By MARK ALAN LOVEWELL

Persistent wet, foggy, rainy weather of the last week will come to an end early in the coming week. A more positive trend is around the corner, according to Benjamin Sipprell, a meteorologist with the National Weather Service in Taunton.

The bad weather that seems to be hovering over the Vineyard this month is related neither to El Niño nor LaNiña, nor is it connected to global warming. Mr. Sipprell said the atypical scenario is explainable; it is about weather. To put it simply, the gray, often foggy dampness of the past 10 days, with more than two inches of rainfall, is a traffic jam between a large weather system over the Atlantic Ocean and the movement of a series of smaller New England-bound low pressure systems trying to move east.

The huge high pressure system, larger than the United States, sits out in the Atlantic. Its boundaries extend from Greenland to the north, to west of Spain to the south, to the tropics. “It covers the entire central Atlantic. It throws up a roadblock, so now you have low pressure systems that can’t move east,” Mr. Sipprell said.

The high is preventing low pressure systems that are forming and moving across the United States from going anywhere to the east of us. “We had one large low pressure system move in from the west last week. It couldn’t go any further to the east. So it retrograded back to the west.”

While some communities in the middle of the country have suffered large rainfall and subsequent flooding, that is not happening here. Rainfall so far this month is two inches, not so significant. The average for May is just over four inches, according to the weather data collected by the National Weather Service cooperative station in Edgartown.

Rainfall so far this year is slightly below the average, even though April was wetter than normal. So far the total rainfall this year is 17.02 inches. The average precipitation for the first five months of the year is 19.20 inches.

But it isn’t rain that has caused consternation among those who love to be outdoors; it is the shortage of sunshine. There were many days in the past two months when it was overcast. April was wetter than normal. The total rainfall was 6.09 inches, 1.81 inches above normal for the month. The precipitation followed a drier than normal March.

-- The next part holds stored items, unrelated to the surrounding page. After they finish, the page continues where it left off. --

Simulation summary

Calculations on TlCu₆Pd₂₅S₁₄ in Cm, no. 8 with DFT (r2SCAN) yield a decomposition energy ΔE_d (compound minus competing phases) of 34 meV per atom and a DOS(E_F) of 0.34 per eV per atom.
With DFT (r2SCAN), we obtain for Li8Te3S in I4/mmm a decomposition energy ΔE_d (compound minus competing phases) of 27 meV per atom.
With DFT (r2SCAN), we obtain for NiCo₄Te₁₀ in C2/m, no. 12 a decomposition energy ΔE_d (compound minus competing phases) of 36 meV per atom and a DOS(E_F) of 0.46 per eV per atom.
Calculations on orthorhombic ferric molybdate with r2SCAN+U yield a decomposition energy ΔE_d (compound minus competing phases) of -12 meV per atom.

DFT results

Ag3 Ga1 Pd4 in I4/mmm, (100)-oriented surface, 4.2-Å-thick slab by MACE-MPA-0 (machine-learned potential) → specific surface energy 1.0 J m⁻²
double perovskite Ca₂OsInO₆, substitutional Ga on the In site, 1 out of 4 by HISS (remark: not the ground state) → calculated max. energy gap near EF 3.023 eV, calculated energy separation between the highest filled and lowest empty states 3.023 eV, net magnetic moment of the simulation cell (spin only) 12 μB, largest local spin magnetic moment μ_spin 1.763 μB
Ca4 Co1 Mn1 O12 Ta2 in P1̄ by GGA-PBEsol → net magnetization 0.2 μB/atom
As5 Ca8 Se1 in I4̄, neutral As self-interstitial, cell size N_atoms = 28 by r²SCAN → density of electronic states g(E) within roughly 0.4 eV on either side of the Fermi level 0.222 states/eV per atom
Cd3 Hg2 S2 Te3 in R3m by GGA-PBEsol → formation energy -0.3 eV atom⁻¹
Ca2 Cu1 Pt3 in R3̄m, substitutional Mn on the Cu site, 1 out of 4 by HISS → density of electronic states g(E) within roughly 0.4 eV on either side of the Fermi level 0.347 states/eV per atom, spin polarization near the Fermi level 1.16 %, net magnetic moment of the simulation cell (spin only) 4.693 μB, largest local spin magnetic moment μ_spin 4.415 μB
Hf5RuZn4 in P4/mmm, Y substituting for Hf (site 3 of 3), 20% Y by GGA-PBEsol → calculated energy separation between the highest filled and lowest empty states 0.000 eV
Ba1 Ni1 Si2 in P2₁/m by r²SCAN (remark: doubtful: this method may have relaxed the cell to another structure than the given one) → volume 20 Å^3/atom
Pt3Ga in I4/mcm, (101) surface, 11.2 Å film by r2SCAN+SOC → work function φ 5.2 eV
Ce1 In2 La2 in Immm by GGA-PBEsol (remark: doubtful: the cell and its end members may not have kept one structure) → energy relative to the composition-weighted average of La₃In₂ and Ce₃In₂ in their Immm forms 45.43 meV/atom
NbCrNi14 in P4/mmm, neutral Ni vacancy (site 2 of 5), 32-atom cell, from the pure elements by SevenNet-l3i5 (machine-learned potential) → formation enthalpy 1.1 eV
As2 Bi1 Sb1 in R3m, substitutional Mg on the Sb site, 1 out of 7 by r2SCAN+D3(BJ) → substitutional energy -0.8 eV
CaIrZn2 in Cmcm by GGA-PBEsol → calculated electronic band gap 0.0 eV
La2Pd5Zn2 in P4/mmm, neutral La vacancy (16-fold site), 36-atom cell by r2SCAN+SOC → density of electronic states g(E) within roughly 0.4 eV on either side of the Fermi level 0.355 states/eV per atom
HfTiIr4Ga2 in Cmmm by WC (remark: doubtful: it includes the strain energy of another functional's geometry) → energy relative to the composition-weighted average of TiIr₂Ga and HfIr₂Ga in their I4/mmm forms 8.586 meV/atom
triclinic CuWO₄, (110)-oriented surface, 10.3-Å-thick slab by HSE06 (remark: not the ground state) → largest local spin magnetic moment μ_spin 0.789 μB
V3Al in Pm-3n by GGA-PBEsol → density of electronic states g(E) within roughly 0.4 eV on either side of the Fermi level 1.483 states/eV per atom
Ir1 Ni1 V6 in Pm3̄, substitutional Fe on the Ir site, 1 out of 4 by r²SCAN → substitutional energy 1.8 eV
ScHf2Zr4 in R-3m, (11-20) surface, 6.4 Å film by r²SCAN → work function φ 3.2 eV
HfTe in P-6m2 by PET-OMat-S (machine-learned potential) → volume 24 Å^3/atom
S1 Se1 W1 in Pm by HISS → average electron effective mass 0.48 m₀
ordered MoGe₀.₅Si₁.₅ in P4mm, (110)-oriented surface, 9.1-Å-thick slab by HSE06 → density of electronic states g(E) within roughly 0.2 eV on either side of the Fermi level 0.220 states/eV per atom
Ag1 Ca1 In1 Y1 in F4̄3m, neutral Ag-on-Ca antisite defect, cell size N_atoms = 32 by HSE06 → density of electronic states g(E) within roughly 0.4 eV on either side of the Fermi level 0.413 states/eV per atom
RhAu8 in I4/mmm by r²SCAN → density of electronic states g(E) within roughly 0.4 eV on either side of the Fermi level 0.540 states/eV per atom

compound; space group; system; method; remark; result
Sc2ZnSi2 (scandium zinc silicide); C2/m; -; Meep, on r2SCAN; -; "193 nm extinction ratio as a wire-grid polarizer 18.6 dB; pass-axis transmittance of the wire grid at 193 nm 33 %"
scandium tellurate (Sc2TeO6); P321; -; Meep, on r2SCAN with the gap of HSE06; -; "193 nm extinction ratio as a wire-grid polarizer 8.4 dB; pass-axis transmittance of the wire grid at 193 nm 53 %"
Cu5Cr2O10; P-1; -; Meep, on r2SCAN+U with the gap of HSE06; -; "193 nm extinction ratio as a wire-grid polarizer 33.3 dB; pass-axis transmittance of the wire grid at 193 nm 30 %"
intermetallic ZrAuGa; P-6m2; -; Meep, on r2SCAN; -; "193 nm extinction ratio as a wire-grid polarizer 20.5 dB; pass-axis transmittance of the wire grid at 193 nm 33 %"
NaV3O7 (sodium vanadium oxide); Pmmn; gap: HSE06, wavelength: 193, period: 100, width: 30, height: 150; an index that was given by hand; with an index that was given by hand; "193 nm extinction ratio as a wire-grid polarizer 25.8 dB; pass-axis transmittance of the wire grid at 193 nm 31 %; thin-film refractive index (n) at λ = 193 nm 1.95; film extinction coefficient at 193 nm 1.00"
V6O11 (vanadium oxide); P-1; -; Meep, on r2SCAN+rVV10; -; "193 nm extinction ratio as a wire-grid polarizer 42.8 dB; pass-axis transmittance of the wire grid at 193 nm 28 %"
intermetallic BaIn3Sn2; C2/m; -; Meep, on r2SCAN+rVV10; -; "193 nm extinction ratio as a wire-grid polarizer 3.6 dB; pass-axis transmittance of the wire grid at 193 nm 27 %"
Fe19Si12O48; P-1; -; Meep, on r2SCAN+U with the gap of HSE06; -; "193 nm extinction ratio as a wire-grid polarizer 11.4 dB; pass-axis transmittance of the wire grid at 193 nm 48 %"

hybrid DFT (HSE06) gives Ra$_{2}$AcBiO$_{6}$ [C2/m] a calculated least direct gap of 3.78 eV.
r2SCAN+rVV10 gives AgPN2 [I-42d] a calculated least direct gap of 3.10 eV.
hybrid DFT (HSE06) gives Na$_{3}$LaBr$_{6}$ [C2] a calculated least direct gap of 5.60 eV.
hybrid DFT (HSE06) gives ilmenite-type CaPbO$_{3}$ [R$\bar{3}$] a calculated least direct gap of 3.06 eV.
DFT (r2SCAN) gives half-Heusler LiMgP [F$\bar{4}$3m] a calculated least direct gap of 3.14 eV.
hybrid DFT (HSE06) gives SrCuCoF$_{7}$ [C2/c] a calculated least direct gap of 3.80 eV and a density of 3.93 g/cm³.
hybrid DFT (HSE06) gives AlSbOF$_{6}$ [C2/m] a calculated least direct gap of 5.12 eV.
hybrid DFT (HSE06) gives AgBiF$_{4}$ [I4$_{1}$/amd] a calculated least direct gap of 4.87 eV.
HSE06+D3 gives Tl$_{2}$Hg$_{3}$Se$_{4}$ [C2/c] a calculated least direct gap of 1.76 eV, a density of 9.23 g/cm³ and an energy above competing phases of -19 meV/atom. When it is measured, the optical gap is 1.57 eV (at an unstated temperature).
r2SCAN+U gives CoF$_{2}$ [P$\bar{3}$m1] a calculated least direct gap of 3.88 eV.
hybrid DFT (HSE06) predicts that RbCrMo$_{2}$O$_{8}$ [P$\bar{3}$] has a calculated least direct gap of 4.39 eV.
hybrid DFT (HSE06) predicts that CaSb$_{2}$Br$_{2}$ [R$\bar{3}$m] has a calculated least direct gap of 2.10 eV.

## BaNb7O9 in P4/mmm
hybrid DFT (HSE06) results
N(E) within ~0.4 eV of EF: 0.153 states/eV per atom

## Zr2ZnAl(010) slab in Amm2, orthorhombic, 8.4-Å-thick slab
DFT (PBEsol) results
surface formation energy: 1.9 J/m²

The storms that have passed over the Vineyard in recent weeks have been fairly tame. Mr. Sipprell offers a lesson in storm watching: “Every low pressure system matures and then dies. It is a cycle.” The storms that have approached New England have arrived fairly mature. But as they slow down and become stationary, Mr. Sipprell said, “They die. They will fall back on themselves.”

Looking ahead to next week, Mr. Sipprell said, “Things get progressive beyond the weekend. There is a frontal system approaching that could come Tuesday and Wednesday and push the weather east.

“I’ve seen these patterns before. Sometimes we have a cool spring,” he said. “It is not that out of the ordinary. But it is atypical.”